# [Parts of the exercise]
#1 According to the course description for Introduction to Philosophy, for what offense was Socrates tried and executed?
#2 List every question that opens the course description for Introduction to Philosophy, before the sentence beginning "This course introduces students".

-------- Page excerpt

Introduction to Philosophy

Benjamin Roth PhD, Preceptor in Expository Writing, Harvard University

What is happiness? Should we fear death? Does ethics depend on god's existence? Do we have free will? What should we do when we think a law is immoral? This course introduces students to Western philosophy through fundamental questions about how we should live. Beginning with Plato's account of his teacher Socrates' trial and execution for impiety in ancient Athens, we read central historical thinkers such as Aristotle, Augustine, Montaigne, Descartes, Hume, Kant, Thoreau, Nietzsche, Sartre, Beauvoir, and King, Jr., as well as a number of influential contemporary philosophers who show why these questions remain pressing today.

PHIL E-105 Section 1 (16601)

----------------
-------- Data

Calculated properties

[hybrid DFT (HSE06)] BeGeAs2 (I-42d), Se substituting for As, 1 in 20: theoretical largest gap near EF = 1.244 eV, theoretical energy gap between occupied and unoccupied states = 0.000 eV
[TM] BaPdIn (P213), (110) surface, 10.1 Å film: density of electronic states g(E) within roughly 0.2 eV on either side of the Fermi level = 0.694 states/eV per atom
[DFT-LDA] Y₂RuCo (Fm3̄m, no. 225), (110)-oriented surface, 14.1 Å thick layer: density of electronic states g(E) within roughly 0.2 eV on either side of the Fermi level = 0.955 states/eV per atom
[r²SCAN+D3(BJ)] Al₈C₃N₄ (R3̄m, no. 166), Br_C center (4-fold site), substituted fraction x = 1/9: density of electronic states g(E) within roughly 0.4 eV on either side of the Fermi level = 0.136 states/eV per atom
[DFT (PBEsol)] GaAl₂PSb₂ (Imm2, no. 44): me* = 0.18 m₀
[PET-MAD-S 1.6 (machine-learned potential)] Ba4MgIn (P4/mmm), (110) surface, 9.0 Å film: surface energy = 0.37 J/m²
[PET-MAD-S 1.6 (machine-learned potential)] Ba₄Ir₃RhSb₄F₄ (I4̄2m, no. 121): arithmetic mean of the Voigt and Reuss shear moduli = 25.75 GPa, Young's modulus (Voigt–Reuss–Hill average) = 67.20 GPa, ω_max(Γ) of the simulation cell = 281.6 cm⁻¹, energy relative to the composition-weighted average of BaRhSbF and BaIrSbF in their P4/nmm forms = -1.956 meV atom⁻¹, Poisson's ratio νH in the Hill approximation = 0.305, longitudinal wave speed cL in a polycrystal = 3.351 km/s
[DFT (r2SCAN)] Rb2Na2ThO4 (C2/m), neutral H interstitial, 27-atom cell: maximum host-atom displacement Δr_max = 0.445 Å
[r²SCAN+rVV10] RuCoGaSi (F4̄3m, no. 216): density of electronic states g(E) within roughly 0.4 eV on either side of the Fermi level = 0.436 states/eV per atom
[r²SCAN+D3(BJ)-ATM] TaW2MoSe8 (Cm), neutral W vacancy (site 1 of 2), 24-atom cell (remark: doubtful: the average over energy may be far from the value at the Fermi level itself, and can even change the other way): density of electronic states g(E) within roughly 0.4 eV on either side of the Fermi level = 0.365 states/eV per atom
[DFT (r2SCAN)] SrAcFeO₄ (I4mm, no. 107), Co_Fe center, substituted fraction x = 1/5: density of electronic states g(E) within roughly 0.4 eV on either side of the Fermi level = 0.069 states/eV per atom, near-EF spin polarization = -48.24 %, total magnetic moment per cell = 20 Bohr magnetons, highest spin moment of any atom = 3.940 Bohr magnetons
[HSE03] Sr₂SeBr₂, sheet (remark: doubtful: the step to a band edge, which was taken from another method's bands, may not hold here): theoretical largest gap near EF = 4.064 eV, theoretical energy gap between occupied and unoccupied states = 4.064 eV
[DFT (PBEsol)] Mg3BN3 (P63/mmc), Cr substituting for B, 1 in 8: substitution energy = 4.14 eV
[PET-MAD-S 1.6 (machine-learned potential)] Th₂Pd₂In (P4/mbm, no. 127): K0 = 106 GPa
[DFT (r2SCAN)] AgBiSF2 (Cmcm): volume = 19.7 Å³ per atom
[DFT (r2SCAN)] lithium thioantimonate (Li₃SbS₄) (I4̄2m, no. 121), P_Sb center, substituted fraction x = 1/8: unit-cell parameter a = 5.641 Å, lattice parameter c = 10.82 Å, average of the 4 shortest interatomic distances from the doping site = 2.059 Å, lattice volume change on a per-atom basis = -1.289 %
[hybrid DFT (HSE06)] Sc₃RuCo₂Sn₃ (P6̄2m, no. 189), (101̄0)-oriented surface, 12.8 Å thick layer: density of electronic states g(E) within roughly 0.2 eV on either side of the Fermi level = 0.274 states/eV per atom, near-EF spin polarization = 54.41 %, highest spin moment of any atom = 1.652 Bohr magnetons
[HSE12] MnAl₂Ge (Cmcm, no. 63), (001)-oriented surface, 3.9 Å thick layer: magnetization M = 0.83 μ_B/atom
[DFT (PBEsol)] A15 trimolybdenum silicide, Au_Si center, substituted fraction x = 1/8: substitution energy = 1.88 eV
[DFT (PBEsol)] La₄Zn₃Bi₈ (Fmm2, no. 42), neutral Va_Bi center (site 2 of 3), 30-atom supercell: theoretical energy gap between occupied and unoccupied states = 0.000 eV
[BEEF-vdW] In₃Ga₂P₄As (I4̄m2, no. 119): theoretical largest gap near EF = 0.625 eV, theoretical energy gap between occupied and unoccupied states = 0.625 eV
[PET-OMat-S (machine-learned potential)] SrAsH (P21/m): volume = 22.6 Å³ per atom
[DFT-LDA] La₂Cu₃Ga₄Ge (P4̄m2, no. 115), neutral Va_Cu center (4-fold site), 40 atoms per supercell, pure elements as reference (remark: doubtful: it includes the strain energy of another functional's geometry): E_form = 0.73 eV
[HSE12] HfMo₁₁Ge₄ (C2, no. 5), middle dopant pair: density of electronic states g(E) within roughly 0.4 eV on either side of the Fermi level = 0.365 states/eV per atom
[DFT (PBEsol)] AgZnPSO₃ (P1, no. 1): ρ = 4.299 g/cc, average distance from each atom to its closest neighbor = 1.803 Å, unit-cell parameter a = 5.034 Å, lattice parameter b = 5.107 Å, lattice parameter c = 5.596 Å, mean nearest-neighbor distance dNN(O) = 1.540 Å
[DFT (r2SCAN)] orthorhombic potassium niobium oxide, Cl_O center (5-fold site), substituted fraction x = 1/24: unit-cell parameter a = 4.237 Å, lattice parameter b = 5.618 Å, lattice parameter c = 5.618 Å, average of the 2 shortest interatomic distances from the doping site = 2.506 Å, lattice volume change on a per-atom basis = 2.748 %
[hybrid DFT (HSE06)] Au3TaSe3S (R3m): arithmetic mean of the Voigt and Reuss shear moduli = 17.45 GPa, Young's modulus (Voigt–Reuss–Hill average) = 44.29 GPa, energy relative to the composition-weighted average of Au₃TaSe₄ and Au₃TaS₄ in their P4̄3m forms = -2.878 meV atom⁻¹, Poisson's ratio νH in the Hill approximation = 0.269, longitudinal wave speed cL in a polycrystal = 2.675 km/s, polycrystalline transverse sound velocity = 1.503 km/s
[DFT (r2SCAN)] Sr₂Sn₂Bi (Cmmm, no. 65), (110)-oriented surface, 8.7 Å thick layer: average distance from each atom to its closest neighbor = 3.144 Å, geometric slab thickness excluding atomic radii = 6.943 Å, minimum interatomic distance = 2.800 Å
[rev-vdW-DF2] Hf₂PdP₂ (P6₃/mmc, no. 194): density of electronic states g(E) within roughly 0.2 eV on either side of the Fermi level = 0.169 states/eV per atom
[hybrid DFT (HSE06)] Mg3La3AuIn2 (P31m), neutral La vacancy, 27-atom cell, from the pure elements (remark: doubtful: it includes the strain energy of another functional's geometry): E_form = 3.40 eV
[MACE-MPA-0 (machine-learned potential)] Fe2Ge (I4/mmm), (101) surface, 11.3 Å film: surface energy = 1.78 J/m²
[DFT (PBEsol)] platinum silicide (PtSi), (101) film, thickness of about 8 Å, with substitution of the outermost Pt by Co: work function φ = 4.34 eV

----------------

# [Expected results]
#1 Impiety.

#2
- What is happiness?
- Should we fear death?
- Does ethics depend on god's existence?
- Do we have free will?
- What should we do when we think a law is immoral?